INTERNATIONAL COMEX NEWS
- Gold prices were little changed on Monday, hovering close to two-week lows as traders began to focus on this week’s Federal Reserve monetary policy meeting. Comex gold futures were steady at $1,311.9 a troy ounce by 09:00 a.m. ET (13:00 GMT), just off a two-week trough of $1,307.4 hit overnight. Later in the week, the Fed is widely expected to raise rates by a quarter point at the conclusion of its two-day policy meeting.
- Crude oil remained lower on Monday, pulling away from recent two-week highs as news of a rise in U.S. drilling added to concerns over output levels and overshadowed upbeat global demand projections. The U.S. West Texas Intermediate crude April contract was down 21 cents or about 0.29% at $62.23 a barrel by 10:00 a.m. ET (14:00 GMT), after hitting a two-week peak of $62.54 on Friday.
- Natural gas futures started the week on the back foot on Monday, amid speculation the end of the winter heating season will bring warmer temperatures throughout the U.S. and cut into demand for the fuel. Front-month U.S. natural gas futures slumped 5.0 cents, or around 1.8%, to $2.646 per million British thermal units (btu) by 9:50AM ET (1350GMT). It reached its lowest since Feb.

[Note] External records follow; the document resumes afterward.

{"formula": "a regular In-O bond near the interface of amorphous Al2O3 on amorphous InGaZnO4", "case": "2.0 Å into the amorphous InGaZnO4 from interface 1, total charge 0, reaction: In-O + NH3 → In-NH2 + H-O", "xc": "RPBE + transition-state theory with a kT/h prefactor", "remark": "one path at one site in one model; the bonds that change differ from those named; an end point may not be fully relaxed; more than one step, with one saddle converged; not checked against measurements", "log₁₀ of the forward reaction rate (s⁻¹) including zero-point energy at 125 °C": 2.8, "log₁₀ of the forward reaction rate (s⁻¹) including zero-point energy at 400 °C": 7.2}
{"formula": "a Si dangling bond (backed by two Si and one O) near the interface of Al2O3 on Si(001)", "case": "0.6 Å into the Si from interface 2, the lower (001) face of Si against Al2O3, total charge +1, reaction: Si-H + H on an anion → bare Si + H2", "xc": "r2SCAN + transition-state theory with a kT/h prefactor", "remark": "one path at one site in one model; the reactants have a lower arrangement; the same calculation in HSE06 missed its lab check", "log₁₀ of the forward reaction rate (s⁻¹) including zero-point energy at 125 °C": 10.2, "log₁₀ of the forward reaction rate (s⁻¹) including zero-point energy at 400 °C": 11.5}
{"formula": "normal As-As bond close to the interface between Al2O3 and the As-terminated GaAs(001) surface", "case": "1.0 Å into the GaAs from interface 1, the upper As-terminated (001) face of GaAs against Al2O3, total charge 0, reaction: As-As + H2 → As-H + H-As", "xc": "RPBE + transition-state theory with a kT/h prefactor", "remark": "one path at one site in one model; not checked against measurements", "log₁₀ of the forward reaction rate (s⁻¹) including zero-point energy at 125 °C": -3.3, "log₁₀ of the forward reaction rate (s⁻¹) including zero-point energy at 400 °C": 3.6, "zero-point-corrected log10 of the reverse reaction rate in s⁻¹ at 125 °C": 3.3, "zero-point-corrected log10 of the reverse reaction rate in s⁻¹ at 400 °C": 7.5}
{"formula": "Si_3≡Si• near SiO2 on Si0.75Ge0.25(001) strained to the Si lattice", "case": "0.8 Å into the Si0.75Ge0.25 from interface 2, total charge 0, reaction: Si• + H2 → Si-H + H", "xc": "RPBE + transition-state theory with a kT/h prefactor", "remark": "one path at one site in one model; the released atom ends up bonded, not free; an end point may not be fully relaxed; the same calculation in HSE06 missed its lab check", "log₁₀ of the forward reaction rate (s⁻¹) including zero-point energy at 125 °C": 0.9, "log₁₀ of the forward reaction rate (s⁻¹) including zero-point energy at 400 °C": 6.0}
{"formula": "vacant O site near the interface of (001)-oriented monoclinic HfO2 on amorphous SiO2", "case": "2.2 Å into the amorphous SiO2 from interface 1, total charge +1, reaction: among the atoms of Si-H-Si, a step that breaks Hf-O, Hf-O, Si-O, Si-O and Si-H and forms Si-Si and O-H", "xc": "r2SCAN + transition-state theory with a kT/h prefactor", "remark": "one path at one site in one model; a more direct path may be much lower; may include a change elsewhere in the stack; not checked against measurements", "log₁₀ of the forward reaction rate (s⁻¹) including zero-point energy at 125 °C": -29.1, "log₁₀ of the forward reaction rate (s⁻¹) including zero-point energy at 400 °C": -11.7}
{"formula": "near-interface Ga dangling bond with three N back-bonds at SiO2 on both polar faces of GaN", "case": "0.7 Å into the GaN from interface 1, the Ga face, (0001), of GaN against SiO2, total charge 0, reaction: Ga• + H2O → Ga-OH + H", "xc": "r2SCAN+rVV10 + transition-state theory with a kT/h prefactor", "remark": "one path at one site in one model; the released atom ends up bonded, not free; more than one step, with one saddle converged; not checked against measurements", "log₁₀ of the forward reaction rate (s⁻¹) including zero-point energy at 125 °C": -6.1, "log₁₀ of the forward reaction rate (s⁻¹) including zero-point energy at 400 °C": 1.9}
{"formula": "an O vacancy near the interface of amorphous HfO2 on amorphous InGaZn4O7", "case": "0.9 Å into the amorphous InGaZn4O7 from interface 2, total charge 0, reaction: the O vacancy + H2 → 2 H on its cations", "xc": "HSE06 + transition-state theory with a kT/h prefactor", "remark": "one path at one site in one model; an end point may not be fully relaxed; more than one step, with one saddle converged; not checked against measurements", "log₁₀ of the forward reaction rate (s⁻¹) including zero-point energy at 125 °C": 9.1, "log₁₀ of the forward reaction rate (s⁻¹) including zero-point energy at 400 °C": 10.9, "zero-point-corrected log10 of the reverse reaction rate in s⁻¹ at 125 °C": 3.2, "zero-point-corrected log10 of the reverse reaction rate in s⁻¹ at 400 °C": 7.4}
{"formula": "O-vacancy defect near the interface of an amorphous HfO2 film on amorphous InGa3Zn2O8", "case": "1.7 Å into the amorphous InGa3Zn2O8 from interface 2, total charge +1, reaction: H in the O vacancy → the vacancy + H on a nearby anion", "xc": "r2SCAN + transition-state theory with a kT/h prefactor", "remark": "one path at one site in one model; not checked against measurements", "log₁₀ of the forward reaction rate (s⁻¹) including zero-point energy at 125 °C": -4.5, "log₁₀ of the forward reaction rate (s⁻¹) including zero-point energy at 400 °C": 2.9, "zero-point-corrected log10 of the reverse reaction rate in s⁻¹ at 125 °C": -4.9, "zero-point-corrected log10 of the reverse reaction rate in s⁻¹ at 400 °C": 2.6}
{"formula": "near-interface regular Hf–O bond, a-HfO2 on a-InGaZnO4", "case": "1.5 Å into the amorphous HfO2 from interface 2, total charge 0, reaction: Hf-O + H2 → Hf-H + H-O", "xc": "HSE06 + transition-state theory with a kT/h prefactor", "remark": "one path at one site in one model; an end point may not be fully relaxed; not checked against measurements", "log₁₀ of the forward reaction rate (s⁻¹) including zero-point energy at 125 °C": 3.6, "log₁₀ of the forward reaction rate (s⁻¹) including zero-point energy at 400 °C": 7.6, "zero-point-corrected log10 of the reverse reaction rate in s⁻¹ at 125 °C": 8.9, "zero-point-corrected log10 of the reverse reaction rate in s⁻¹ at 400 °C": 10.8}
{"formula": "O-vacancy defect near the interface of an amorphous HfO2 film on amorphous In3GaZn2O8", "case": "1.2 Å into the amorphous In3GaZn2O8 from interface 1, total charge 0, reaction: the O vacancy + H2 → 2 H on its cations", "xc": "HISS + transition-state theory with a kT/h prefactor", "remark": "one path at one site in one model; not checked against measurements", "log₁₀ of the forward reaction rate (s⁻¹) including zero-point energy at 125 °C": 0.8, "log₁₀ of the forward reaction rate (s⁻¹) including zero-point energy at 400 °C": 6.0, "zero-point-corrected log10 of the reverse reaction rate in s⁻¹ at 125 °C": -8.1, "zero-point-corrected log10 of the reverse reaction rate in s⁻¹ at 400 °C": 0.7}
{"formula": "SiO2 on a Si(001) substrate", "case": "Si dangling bond (backed by three Si, a model of the Pb1 centre) near the interface, 0.6 Å into the Si from interface 2, total charge 0, reaction: Si-H + HF → Si-F + H2", "xc": "HSE06 + transition-state theory with a kT/h prefactor", "remark": "one path at one site in one model; not checked against measurements", "log₁₀ of the forward reaction rate (s⁻¹) including zero-point energy at 125 °C": -6.0, "log₁₀ of the forward reaction rate (s⁻¹) including zero-point energy at 400 °C": 1.9}
{"formula": "near-interface regular In–O bond, a-Al2O3 on a-InGaZn4O7", "case": "2.0 Å into the amorphous InGaZn4O7 from interface 2, total charge 0, reaction: among the atoms of In-O + HF, a step that breaks In-O, Zn-F, Zn-O, Zn-O, O-H and Al-O and forms In-F, Zn-O, Zn-O, Zn-F, O-Al, Al-O and O-H", "xc": "HSE06 + transition-state theory with a kT/h prefactor", "remark": "one path at one site in one model; a more direct path may be much lower; not checked against measurements", "log₁₀ of the forward reaction rate (s⁻¹) including zero-point energy at 125 °C": 7.3, "log₁₀ of the forward reaction rate (s⁻¹) including zero-point energy at 400 °C": 9.8, "zero-point-corrected log10 of the reverse reaction rate in s⁻¹ at 125 °C": -1.0, "zero-point-corrected log10 of the reverse reaction rate in s⁻¹ at 400 °C": 4.9}
{"formula": "C DB backed by three Si atoms near the interface of SiO2 with the polar faces of 4H-SiC, interface model 4", "case": "0.8 Å into the 4H-SiC from interface 2, the C face, (000-1), of 4H-SiC against SiO2, total charge 0, reaction: C• + H2 → C-H + H", "xc": "HSE06 + transition-state theory with a kT/h prefactor", "remark": "one path at one site in one model; this method missed its lab check", "log₁₀ of the forward reaction rate (s⁻¹) including zero-point energy at 125 °C": 7.3, "log₁₀ of the forward reaction rate (s⁻¹) including zero-point energy at 400 °C": 9.8, "zero-point-corrected log10 of the reverse reaction rate in s⁻¹ at 125 °C": 6.4, "zero-point-corrected log10 of the reverse reaction rate in s⁻¹ at 400 °C": 9.3}
{"formula": "near-interfacial regular Si-O bond in model 2 of the amorphous SiO2/InGaZnO4 stack, both layers being amorphous", "case": "2.1 Å into the amorphous SiO2 from interface 1, total charge 0, reaction: Si-O + H2O → Si-OH + H-O", "xc": "r2SCAN+rVV10 + transition-state theory with a kT/h prefactor", "remark": "one path at one site in one model; may include a change elsewhere in the stack; not checked against measurements", "log₁₀ of the forward reaction rate (s⁻¹) including zero-point energy at 125 °C": -8.1, "log₁₀ of the forward reaction rate (s⁻¹) including zero-point energy at 400 °C": 0.7, "zero-point-corrected log10 of the reverse reaction rate in s⁻¹ at 125 °C": -1.4, "zero-point-corrected log10 of the reverse reaction rate in s⁻¹ at 400 °C": 4.7}
{"formula": "near-interface N dangling bond in Al2O3/Al0.25Ga0.75N(0001) with two N-Ga back bonds and one N-Al back bond", "case": "1.1 Å into the Al0.25Ga0.75N from interface 2, the N face, (000-1), of Al0.25Ga0.75N against Al2O3, total charge 0, reaction: N-H + H′2 → N-H′ + HH′", "xc": "HSE06 + transition-state theory with a kT/h prefactor", "remark": "one path at one site in one model; not checked against measurements", "log₁₀ of the forward reaction rate (s⁻¹) including zero-point energy at 125 °C": -19.4, "log₁₀ of the forward reaction rate (s⁻¹) including zero-point energy at 400 °C": -5.9, "zero-point-corrected log10 of the reverse reaction rate in s⁻¹ at 125 °C": -19.4, "zero-point-corrected log10 of the reverse reaction rate in s⁻¹ at 400 °C": -6.0}
{"formula": "regular Si-O bond near the interface of HfO2/SiO2 on Si(001)", "case": "1.7 Å into the amorphous SiO2 from interface 1, the upper (001) face of Si against SiO2, total charge 0, reaction: among the atoms of Si-O + H2O, a step that breaks Hf-O and O-H and forms O-H and Si-O", "xc": "HISS + transition-state theory with a kT/h prefactor", "remark": "one path at one site in one model; a more direct path may be much lower; an end point may not be fully relaxed; not checked against measurements", "log₁₀ of the forward reaction rate (s⁻¹) including zero-point energy at 125 °C": -26.6, "log₁₀ of the forward reaction rate (s⁻¹) including zero-point energy at 400 °C": -10.2, "zero-point-corrected log10 of the reverse reaction rate in s⁻¹ at 125 °C": 5.2, "zero-point-corrected log10 of the reverse reaction rate in s⁻¹ at 400 °C": 8.6}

Computed values

Within r2SCAN meta-GGA, a Ga atom (bonded to 4 O; 2.65 Å from the defect) at an O vacancy (charge 0; the missing O was bonded to 1 In, 1 Ga and 2 Zn; nearest metals In at 1.7 Å, Zn at 1.9 Å, Zn at 2.1 Å, Ga at 2.6 Å and In at 3.3 Å) in amorphous InGaZnO4 (remark: not checked against measurements; a learned potential made the glass; with the core hole its sign may differ) is found to have an initial-state ΔBE(Ga 1s) vs. the Ga mean in the defect-free film of 0.37 eV and an initial-state gallium 1s core-electron binding energy minus that of the same atom without the defect of 0.12 eV. Within RPBE//rev-vdW-DF2, splitting of CoH(PF3)2* into CoH(PF3)* + PF3* on the mixed cobalt/silicon-terminated CoSi(100) surface (remark: this method puts whole depositions too far uphill) is found to have an energy of reaction with all species adsorbed separately of -0.48 eV. the gas-phase dissociative ionization e⁻ + In(CH2SiMe3)Cl2 → InCl2 + CH2SiMe3⁺ (rearranged) + 2 e⁻ was studied in ωB97M-V//ωB97X-D3(BJ) (remark: not checked against measurements), where its minimum energy thermochemically required for the reaction at 0 K equals 9.14 eV. Within LAK on r2SCAN geometries, an In atom (bonded to 6 O; 2.68 Å from the defect) at an O vacancy holding two H (charge 0; as two H on metals; the missing O was bonded to 2 Ga and 1 Zn; nearest metals Ga at 1.7 Å, Zn at 2.0 Å, Ga at 2.0 Å, Ga at 3.1 Å and In at 3.4 Å) in amorphous In-Ga-Zn-O (In:Ga:Zn = 1:3:2) (remark: such values missed their lab check, which had only other elements; a learned potential made the glass) is found to have a quadrupole coupling constant C_Q of ¹¹⁵In of 319 MHz. polar orthorhombic (Pca21) Hf0.5Zr0.5O2 with Mg on 3.12% of the cation sites and compensating vacancies on 1.56% of the O sites ((111) film at -2% biaxial strain, one quasi-random Zr16Hf15MgO63 cell, uniform polarization reversal with oxygen crossing the cation planes, through Pbcm) was studied in r2SCAN+rVV10, where its mean distance moved by the anions relative to the cations equals 0.676 angstrom and its path-averaged Z* per anion equals -2.00 e. The reaction LaCl3* → La vacancy + LaCl3(g) at a top La atom (originally bonded to 9 F) on (0001) LaF3 surface (periodic surface cell, 1.33 nm² in area) was studied in HSE06-D3(BJ)//r2SCAN+rVV10 (remark: not checked against measurements), where its energy change on desorption of the etch product equals 6.67 eV. surface decomposition of CoCl2* to CoCl* + Cl* on the Si termination of CoSi2(111) was studied in RPBE//rev-vdW-DF2 (remark: this method puts whole depositions too far uphill), where its energy of reaction with all species adsorbed separately equals -0.05 eV. The reaction O-H* + Hf(OtBu)4 → O-Hf(OtBu)3* + tBuOH (Hf(OtBu)4 = tetrakis(tert-butoxo)hafnium) at a full inhibitor layer of trimethoxy(propyl)silane (bound by Si(nPr)(OMe)3 + H* → SiC5H13O2* + CH4O; 2.5 per nm²), less one molecule per cell, on OH-terminated amorphous HfO2 (6.7 OH nm⁻²) (1.19 nm² of surface per supercell) was studied in optB88-vdW//r2SCAN+rVV10 (remark: not checked against measurements; from a constrained structure, not a true saddle; one patch of a glass that a learned potential made; the top may be a constrained point on the way into the layer), where its energy of the transition state with respect to the separated reactants equals -0.50 eV and its shift of the transition-state energy by the inhibitor, inhibited less uninhibited surface, each at its best site equals 1.55 eV. Within ωB97M-V//ωB97X-D3(BJ), the gas-phase dissociation W(CO)2(NH3)⁺ → W(CO)2⁺ + NH3 (remark: not checked against measurements; a ground state's spin is unsure) is found to have a ΔE of dissociation at 0 K of 2.36 eV. A Si atom (bonded to O and 3 C) of intact adsorbed SiMe3(OH) on clean RuAl(110) (coverage = 1.00/nm2) was studied in RPBE ΔSCF on r2SCAN+rVV10 geometries (remark: its lab check passed, but had no case like this; the hole is probably overscreened in this small cell), where its BE(Si 2p3/2) relative to the Fermi edge with single-line experimental calibration equals 101.42 eV. Within ωB97X-D3(BJ), gaseous In(CF3)2 (name: bis(trifluoromethyl)indium) is found to have an In partial atomic charge (Hirshfeld) of 0.47 e, a Hirshfeld charge on each trifluoromethyl ligand of -0.24 e, a Hirshfeld spin population on the In atom of 0.66 and a Hirshfeld spin population on each trifluoromethyl ligand of 0.17. Within LC-ωPBE-D3(BJ)/SMD//B3LYP-D4, OH⁻ attack on SiH2(SiH3)–F (molecular model of silicon after a halogen etch) in water with rupture of the Si–F bond (3 additional explicit H₂O, etchant at 1 mol L⁻¹, associative reaction path) (remark: this method missed its lab check; the change with temperature is unreliable; rough, as its top isn't a saddle) is found to have a decadic logarithm of the Eyring–Polanyi rate per bond in s⁻¹ at 80 °C with etchant at 1 mol dm⁻³ of 6.2. Tricarbonyl(2,3-dimethylbutadiene)ruthenium adsorbed on bare Mo(110) surface (supercell area 1.12 nm², p_gas = 10 Pa) was studied in transition-state theory on rev-vdW-DF2//r2SCAN+rVV10 (remark: this method missed its lab check on desorption), where its log10(equilibrium coverage) of the molecularly adsorbed species at 250 °C, as a fraction of sites and with reactions neglected equals 0.0. Within rev-vdW-DF2, NH3* on Ir(111) at an acac precoverage of 1.9 nm⁻² (1.61 nm² cell, acac: acetylacetonate) (remark: this method missed its lab check on clean surfaces; the clean surface's cell may differ in width) is found to have a ΔE_ads relative to the clean surface (positive = weaker adsorption) of -0.10 eV. the molecular N2 interstitial defect in amorphous InZnO (In/Zn = 1/2) (next to a void, where at charge 0 it settles as molecular N2, both N atoms lacking metal bonds, Fermi level at the bottom of the conduction band, N2 gas as the reference state) was studied in HSE06 hybrid DFT (remark: a learned potential made the glass; not checked against measurements; without dispersion; one site in one model), where its defect formation energy E^f[X^q] for q = 0 equals 1.61 eV. [MnO3(OH)] in water (T-4 geometry, singlet spin state) was studied in ωB97M-V/SMD//B3LYP-D4 with no outer waters, where its lowest Mn–oxo Wiberg bond index equals 1.59, its greatest Wiberg BO of any Mn–oxo bond equals 1.60 and its Wiberg bond order of the Mn–hydroxide bond equals 0.76. Within transition-state theory on rev-vdW-DF2//r2SCAN+rVV10, MoCl5 adsorbed on a full inhibitor layer of pyridine (bound by pyridine → pyridine*; 2.5 per nm²), less one molecule per cell, on bare Ru(0001) (1.57 nm² cell, gas at 10 Pa) (remark: not checked against measurements; with estimated vibrations) is found to have a log10(equilibrium coverage) of the molecularly adsorbed species at 400 °C, as a fraction of sites and with reactions neglected of 0.0. Within r2SCAN molecular dynamics, the recoil ejection of SiF3 from the surface of initially clean Si(100)-p(2×2) (asymmetric dimers) with 13.5 F/nm² added (COM kick to SiF3 along the outward normal, E_recoil = 4.865 eV, 1 Si-Si bond to slab, group's Si at depth 1.24 Å from topmost atom, A_cell = 1.18 nm², T = 0 K, one run) is found to have a kinetic energy of SiF3 along the surface normal at t = 264.44 fs of 0.24 eV. Within PBEsol on r2SCAN+rVV10 geometries, a free-standing (111) slab of polar orthorhombic (Pca21) ZrO2 with 8 cation layers (polar axis along c, in-plane lattice parameters relaxed, areas refer to the as-cut cell, clean surfaces) (remark: not checked against measurements) is found to have a bulk energy difference ΔE, parent phase minus monoclinic (P21/c) phase of 52.3 meV per cation and a vacuum level step across the film (positive-polarization side minus negative-polarization side) of -2.45 eV. Within r2SCAN+rVV10, the 180° domain wall parallel to (10-10) in BeO (wurtzite, P6_3mc) (zigzag-oriented inversion boundary, IDB* structure) (remark: not checked against measurements) is found to have a domain-wall energy of 229.8 mJ/m², a domain-wall motion barrier per unit wall area of 511.4 mJ/m², an activationless field for motion of the whole domain wall at 0 K of 34 MV/cm and a polarization change across the domain wall of 248.6 μC cm⁻². Within ωB97M-V//ωB97X-D3(BJ), gaseous SiH2Me2 (name: dimethylsilane) is found to have a C 2p contribution to the orbital from which the electron is removed in vertical ionisation of 68 %, a Si 3p contribution to the orbital from which the electron is removed in vertical ionisation of 18 %, a H 1s contribution to the orbital from which the electron is removed in vertical ionisation of 8 % and a hole-orbital RMS radius (vertical ionisation) of 1.8 angstrom. Within scalar-relativistic r2SCAN, an isolated system of one neutral tellurium atom and one neutral tungsten atom (most stable electronic state found) is found to have a HOMO eigenvalue at an interatomic distance of 1.5 Å of -3.89 eV, a HOMO eigenvalue at an interatomic distance of 1.6 Å of -4.80 eV, a HOMO eigenvalue at an interatomic distance of 1.8 Å of -4.70 eV, a HOMO eigenvalue at an interatomic distance of 2 Å of -4.72 eV, a HOMO eigenvalue at an interatomic distance of 2.2 Å of -4.05 eV and a HOMO eigenvalue at an interatomic distance of 2.4 Å of -4.31 eV. An O atom (bonded to 3 In; to 4 In without the defect; 2.68 Å from the defect) at interstitial H (charge -1; as a hydroxyl; nearest metals In at 2.4 Å, In at 2.7 Å, In at 2.7 Å, In at 2.7 Å and In at 2.8 Å) in amorphous In-Zn mixed oxide with a molar In-to-Zn ratio of 5:1 was studied in LAK on r2SCAN geometries (remark: such values missed their lab check; a learned potential made the glass; it may ionize in a larger cell; metals trap two of the electrons, and in HSE06 such forms are almost never as stable as charge +1), where its ¹⁷O NMR quadrupolar coupling parameter C_Q equals 3.76 MHz. Within LAK on r2SCAN geometries, an In atom (bonded to 4 O; 3.08 Å from the defect) at an O vacancy holding one H (charge +1; as H on metal; the missing O was bonded to 3 In; nearest metals In at 2.0 Å, In at 2.3 Å, In at 2.4 Å, In at 3.1 Å and In at 3.6 Å) in amorphous In-Ga-Zn-O (In:Ga:Zn = 10:1:1) (remark: such values missed their lab check, which had only other elements; a learned potential made the glass) is found to have a quadrupole coupling constant C_Q of ¹¹⁵In of 163 MHz.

- The European Central Bank and Bank of Japan are about three years behind the Federal Reserve in policy normalization as inflation in Europe and Japan will likely stay below their 2 percent target in the foreseeable future, Bank of America Merrill Lynch (NYSE:BAC) said on Monday. The ECB would not raise its policy rates until 2019, while the BOJ would only make modest adjustments in yield curve control and raise its policy rate until at least 2010, Bank of America Merrill’s global economist Ethan Harris wrote in a research note.
- The United States has raised concerns about the functioning of the World Trade Organization and asked for reforms, WTO Director General Roberto Azevedo said on Monday, as global trade tensions increased. Azevedo, who is attending a two-day informal meeting of about 50 WTO members in New Delhi, told reporters that the global trade environment was quite risky and the trade body had sought an “open and honest” conversation with its members.
- The Brexit transition deal agreed with the European Union will make little difference to business leaders as they need legal certainty and will continue to plan for a no deal scenario until they get it, said James Stewart, KPMG’s head of Brexit. “I’m glad to see that terms have been agreed on transition– but we should remember that this is a contract that’s been written but not signed,” Stewart said.